> [INSTRUCTIONS]:
- A) Decide whether each statement agrees with the passage on the settlement of Wallowa County, answering yes or no and quoting the words that decide it: (i) The first homesteaders kept milk cows. (ii) The Nez Perce spent the winter in the higher elevations. (iii) The Markses and the Warnocks came to the Snake River Canyon before Dad Somers.
- B) Using the passage on the settlement of Wallowa County, explain in one to three sentences why large barns were built all over the county.

**** EXCERPTED PASSAGE ****

Using pioneer ingenuity, those first homesteaders built their cabins, planted gardens, kept a few pigs, chickens and milk cows. They ran their stock as the Indians had in the vast plateau or hill country which bordered the valley to the north. Here the grass grew stirrup-high. Grass, the number one ingredient in stock raising.

These first settlers built adequate log cabins chinked with mud and moss, and so were enabled to endure the deep snows and cold winds of winter, unlike the Indians before them. The Nez Perce did not live in the higher elevations during the winter or early spring, but returned to the warmer canyons of the Imnaha, the Grand Ronde, Joseph Creek and the Snake. The severe winter of 1887 was a terrible blow to the stockmen, and livestock died by the score. The lesson was learned, and all over the county, large barns were built to store hay.

Many of these fine old barns can be seen today and remain as an example of the splendid craftsmanship of our early pioneers.

The Wallowa Story will continue in a moment.

The advantages of wintering stock in the warmer Imnaha valley were discovered early, and by 1878 and ’79, settlement had begun there by Jack Johnson and the Findley family.

To the east, the Snake River Canyon had enticed a few men to hunt for gold and run a few cattle. Dad Somers was probably the first white man to settle in the canyon. He was soon followed by the Markses and the Warnocks. The extreme northern and eastern boundaries of Wallowa County are made up of some of the most rugged land in the United States. The eastern side of the Snake in Idaho is of the same terrain.

**** SOURCE INFORMATION ****

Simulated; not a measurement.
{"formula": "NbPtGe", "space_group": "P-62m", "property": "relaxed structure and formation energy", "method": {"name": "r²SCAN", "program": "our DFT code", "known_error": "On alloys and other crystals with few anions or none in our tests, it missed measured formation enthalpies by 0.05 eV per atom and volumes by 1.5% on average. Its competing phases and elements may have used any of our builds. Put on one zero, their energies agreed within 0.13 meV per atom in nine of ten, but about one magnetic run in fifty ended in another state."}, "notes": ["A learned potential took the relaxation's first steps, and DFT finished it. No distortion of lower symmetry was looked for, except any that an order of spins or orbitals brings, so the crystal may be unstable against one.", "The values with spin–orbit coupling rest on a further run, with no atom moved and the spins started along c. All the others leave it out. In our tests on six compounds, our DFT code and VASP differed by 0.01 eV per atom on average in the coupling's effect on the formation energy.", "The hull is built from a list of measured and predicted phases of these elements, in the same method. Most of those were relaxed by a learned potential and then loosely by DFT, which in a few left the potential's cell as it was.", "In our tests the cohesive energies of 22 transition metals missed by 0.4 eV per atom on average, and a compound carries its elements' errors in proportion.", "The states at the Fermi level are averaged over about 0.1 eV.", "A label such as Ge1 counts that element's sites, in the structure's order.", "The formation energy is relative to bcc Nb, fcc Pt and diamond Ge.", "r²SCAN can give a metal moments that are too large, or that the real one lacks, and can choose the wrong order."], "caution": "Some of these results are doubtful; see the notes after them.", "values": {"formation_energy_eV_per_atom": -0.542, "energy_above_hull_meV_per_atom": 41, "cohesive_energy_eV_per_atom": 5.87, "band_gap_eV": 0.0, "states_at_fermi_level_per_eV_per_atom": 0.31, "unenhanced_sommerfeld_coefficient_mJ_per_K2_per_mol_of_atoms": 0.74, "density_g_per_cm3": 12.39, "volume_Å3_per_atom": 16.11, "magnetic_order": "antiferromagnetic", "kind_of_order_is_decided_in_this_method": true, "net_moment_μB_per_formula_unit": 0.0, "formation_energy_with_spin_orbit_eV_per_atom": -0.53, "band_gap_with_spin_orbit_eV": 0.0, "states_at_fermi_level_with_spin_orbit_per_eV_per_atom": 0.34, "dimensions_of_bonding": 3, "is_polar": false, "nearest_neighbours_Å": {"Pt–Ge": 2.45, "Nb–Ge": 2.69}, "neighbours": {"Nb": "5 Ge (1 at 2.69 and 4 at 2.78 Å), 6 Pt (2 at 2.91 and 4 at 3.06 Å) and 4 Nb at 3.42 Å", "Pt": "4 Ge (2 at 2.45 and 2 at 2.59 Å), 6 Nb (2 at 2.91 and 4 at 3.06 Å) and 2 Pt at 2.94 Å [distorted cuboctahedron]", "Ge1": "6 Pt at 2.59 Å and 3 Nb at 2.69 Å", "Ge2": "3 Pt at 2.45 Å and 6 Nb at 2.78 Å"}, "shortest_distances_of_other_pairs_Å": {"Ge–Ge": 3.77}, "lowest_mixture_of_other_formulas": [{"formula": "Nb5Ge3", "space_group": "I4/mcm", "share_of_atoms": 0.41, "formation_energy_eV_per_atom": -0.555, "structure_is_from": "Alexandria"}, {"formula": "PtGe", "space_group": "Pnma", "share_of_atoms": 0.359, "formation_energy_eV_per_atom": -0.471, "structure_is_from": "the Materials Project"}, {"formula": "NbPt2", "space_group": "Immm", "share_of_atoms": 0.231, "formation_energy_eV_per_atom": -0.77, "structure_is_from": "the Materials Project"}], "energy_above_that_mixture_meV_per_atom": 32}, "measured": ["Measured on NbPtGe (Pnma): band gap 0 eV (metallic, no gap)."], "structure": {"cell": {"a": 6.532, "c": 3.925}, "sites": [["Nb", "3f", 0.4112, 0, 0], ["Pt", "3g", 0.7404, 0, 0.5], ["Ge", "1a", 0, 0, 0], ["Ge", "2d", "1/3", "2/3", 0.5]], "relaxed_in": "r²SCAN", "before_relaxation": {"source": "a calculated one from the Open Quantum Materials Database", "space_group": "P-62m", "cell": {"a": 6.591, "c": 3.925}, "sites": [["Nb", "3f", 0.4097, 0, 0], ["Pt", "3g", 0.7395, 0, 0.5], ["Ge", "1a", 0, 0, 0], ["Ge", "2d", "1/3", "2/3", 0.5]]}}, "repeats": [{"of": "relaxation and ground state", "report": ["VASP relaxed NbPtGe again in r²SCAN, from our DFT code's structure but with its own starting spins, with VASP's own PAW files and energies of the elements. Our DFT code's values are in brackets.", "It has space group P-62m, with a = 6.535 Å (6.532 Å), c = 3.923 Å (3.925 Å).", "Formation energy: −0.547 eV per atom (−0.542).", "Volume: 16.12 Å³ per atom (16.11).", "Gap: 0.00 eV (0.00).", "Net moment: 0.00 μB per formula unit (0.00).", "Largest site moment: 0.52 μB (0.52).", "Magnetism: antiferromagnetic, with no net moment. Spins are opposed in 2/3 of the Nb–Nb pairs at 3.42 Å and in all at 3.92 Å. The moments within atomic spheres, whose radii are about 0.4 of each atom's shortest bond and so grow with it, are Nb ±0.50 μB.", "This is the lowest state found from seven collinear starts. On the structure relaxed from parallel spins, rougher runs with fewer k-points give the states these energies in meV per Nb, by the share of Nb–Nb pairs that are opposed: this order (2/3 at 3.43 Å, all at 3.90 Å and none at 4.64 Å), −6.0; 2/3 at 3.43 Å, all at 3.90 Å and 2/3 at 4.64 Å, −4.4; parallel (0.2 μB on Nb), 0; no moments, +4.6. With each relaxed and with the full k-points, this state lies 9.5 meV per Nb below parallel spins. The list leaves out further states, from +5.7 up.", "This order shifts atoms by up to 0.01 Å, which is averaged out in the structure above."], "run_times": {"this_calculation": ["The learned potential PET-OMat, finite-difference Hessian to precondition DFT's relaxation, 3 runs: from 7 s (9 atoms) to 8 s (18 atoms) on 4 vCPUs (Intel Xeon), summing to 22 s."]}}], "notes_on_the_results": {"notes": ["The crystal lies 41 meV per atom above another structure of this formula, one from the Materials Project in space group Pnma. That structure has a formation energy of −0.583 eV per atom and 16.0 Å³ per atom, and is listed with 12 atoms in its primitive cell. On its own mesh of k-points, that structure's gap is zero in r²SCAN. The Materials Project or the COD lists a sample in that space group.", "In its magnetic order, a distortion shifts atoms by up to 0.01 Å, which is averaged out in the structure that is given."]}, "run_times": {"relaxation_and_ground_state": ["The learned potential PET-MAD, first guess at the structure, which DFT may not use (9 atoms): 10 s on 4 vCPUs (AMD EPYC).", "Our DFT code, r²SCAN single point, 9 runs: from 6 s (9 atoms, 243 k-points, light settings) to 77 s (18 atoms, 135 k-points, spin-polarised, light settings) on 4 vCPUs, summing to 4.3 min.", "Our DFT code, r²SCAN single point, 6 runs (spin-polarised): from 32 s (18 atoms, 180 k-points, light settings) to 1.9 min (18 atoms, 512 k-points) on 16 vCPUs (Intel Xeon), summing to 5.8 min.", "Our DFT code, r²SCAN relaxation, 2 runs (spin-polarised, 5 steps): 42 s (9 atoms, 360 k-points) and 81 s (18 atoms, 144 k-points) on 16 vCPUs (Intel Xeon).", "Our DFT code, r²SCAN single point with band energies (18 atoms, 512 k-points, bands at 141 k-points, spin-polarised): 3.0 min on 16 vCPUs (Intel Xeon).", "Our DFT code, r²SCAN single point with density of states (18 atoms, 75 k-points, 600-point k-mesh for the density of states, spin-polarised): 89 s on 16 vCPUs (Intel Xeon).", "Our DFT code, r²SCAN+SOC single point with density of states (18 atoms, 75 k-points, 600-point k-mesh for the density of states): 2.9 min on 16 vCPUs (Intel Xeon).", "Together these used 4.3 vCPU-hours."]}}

****
**** SOURCE INFORMATION ****

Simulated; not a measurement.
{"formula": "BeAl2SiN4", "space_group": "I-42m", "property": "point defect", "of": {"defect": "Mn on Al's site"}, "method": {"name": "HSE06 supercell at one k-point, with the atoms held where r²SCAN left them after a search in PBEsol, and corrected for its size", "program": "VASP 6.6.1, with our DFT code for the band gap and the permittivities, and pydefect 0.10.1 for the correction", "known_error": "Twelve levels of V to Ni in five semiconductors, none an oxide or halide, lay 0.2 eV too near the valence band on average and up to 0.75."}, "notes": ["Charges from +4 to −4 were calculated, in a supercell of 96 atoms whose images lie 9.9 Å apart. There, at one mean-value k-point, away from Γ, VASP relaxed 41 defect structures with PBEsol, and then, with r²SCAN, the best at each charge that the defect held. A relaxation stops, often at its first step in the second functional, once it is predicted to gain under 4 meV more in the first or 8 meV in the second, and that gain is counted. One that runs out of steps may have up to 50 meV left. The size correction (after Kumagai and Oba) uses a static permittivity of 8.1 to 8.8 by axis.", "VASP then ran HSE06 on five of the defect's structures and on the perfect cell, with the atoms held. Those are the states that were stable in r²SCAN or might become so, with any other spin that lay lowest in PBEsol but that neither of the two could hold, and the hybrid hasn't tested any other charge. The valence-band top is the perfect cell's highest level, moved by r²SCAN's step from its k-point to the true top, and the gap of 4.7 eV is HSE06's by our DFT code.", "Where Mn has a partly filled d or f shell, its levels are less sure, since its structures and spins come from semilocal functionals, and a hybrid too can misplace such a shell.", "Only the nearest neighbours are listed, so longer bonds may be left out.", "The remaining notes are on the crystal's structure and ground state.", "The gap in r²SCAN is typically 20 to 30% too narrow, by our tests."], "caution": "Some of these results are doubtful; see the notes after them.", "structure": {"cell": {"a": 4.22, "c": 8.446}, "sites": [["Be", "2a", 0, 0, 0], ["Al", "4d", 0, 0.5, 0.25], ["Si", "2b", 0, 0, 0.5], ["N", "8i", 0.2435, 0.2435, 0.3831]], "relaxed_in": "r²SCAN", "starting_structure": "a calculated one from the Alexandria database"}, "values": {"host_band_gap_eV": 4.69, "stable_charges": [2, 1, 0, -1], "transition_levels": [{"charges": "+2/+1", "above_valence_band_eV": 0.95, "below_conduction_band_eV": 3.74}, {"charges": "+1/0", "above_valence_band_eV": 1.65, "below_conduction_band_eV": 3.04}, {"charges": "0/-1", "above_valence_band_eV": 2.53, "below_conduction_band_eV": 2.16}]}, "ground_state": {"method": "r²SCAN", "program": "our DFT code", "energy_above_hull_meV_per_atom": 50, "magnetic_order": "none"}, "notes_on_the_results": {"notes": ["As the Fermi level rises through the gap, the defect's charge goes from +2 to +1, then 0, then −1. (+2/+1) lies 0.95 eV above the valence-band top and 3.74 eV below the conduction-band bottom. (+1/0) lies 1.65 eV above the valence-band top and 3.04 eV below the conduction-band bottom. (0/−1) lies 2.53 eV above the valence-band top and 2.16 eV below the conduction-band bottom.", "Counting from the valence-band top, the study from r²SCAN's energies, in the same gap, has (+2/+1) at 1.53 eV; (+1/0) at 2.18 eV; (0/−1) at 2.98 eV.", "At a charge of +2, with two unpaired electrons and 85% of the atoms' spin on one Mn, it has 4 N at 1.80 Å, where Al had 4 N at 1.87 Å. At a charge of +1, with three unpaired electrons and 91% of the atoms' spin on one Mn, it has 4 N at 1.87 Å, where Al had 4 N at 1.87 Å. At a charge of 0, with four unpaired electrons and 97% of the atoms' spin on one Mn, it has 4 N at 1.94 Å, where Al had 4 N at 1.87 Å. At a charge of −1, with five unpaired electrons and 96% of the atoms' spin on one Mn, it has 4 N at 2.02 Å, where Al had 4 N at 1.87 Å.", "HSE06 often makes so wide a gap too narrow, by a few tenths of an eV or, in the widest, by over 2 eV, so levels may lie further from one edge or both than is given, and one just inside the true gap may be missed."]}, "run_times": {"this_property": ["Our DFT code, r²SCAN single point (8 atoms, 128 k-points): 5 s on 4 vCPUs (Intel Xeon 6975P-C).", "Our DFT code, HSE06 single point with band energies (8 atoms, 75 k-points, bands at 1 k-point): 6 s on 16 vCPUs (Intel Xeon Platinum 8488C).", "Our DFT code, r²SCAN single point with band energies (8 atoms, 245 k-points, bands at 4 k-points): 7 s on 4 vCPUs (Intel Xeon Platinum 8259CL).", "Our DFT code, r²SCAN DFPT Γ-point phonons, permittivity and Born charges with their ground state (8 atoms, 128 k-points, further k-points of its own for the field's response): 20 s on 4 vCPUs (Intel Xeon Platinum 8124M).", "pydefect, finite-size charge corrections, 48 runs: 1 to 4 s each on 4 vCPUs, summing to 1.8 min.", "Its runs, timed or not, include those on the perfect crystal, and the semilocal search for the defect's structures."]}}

****

> [OUTPUTS IN ORDER]:
- A) (i) Yes: "kept a few pigs, chickens and milk cows". (ii) No: "The Nez Perce did not live in the higher elevations during the winter or early spring". (iii) No: "He was soon followed by the Markses and the Warnocks".

- B) The severe winter of 1887 was a terrible blow to the stockmen, and livestock died by the score. The lesson was learned, so large barns were built to store hay.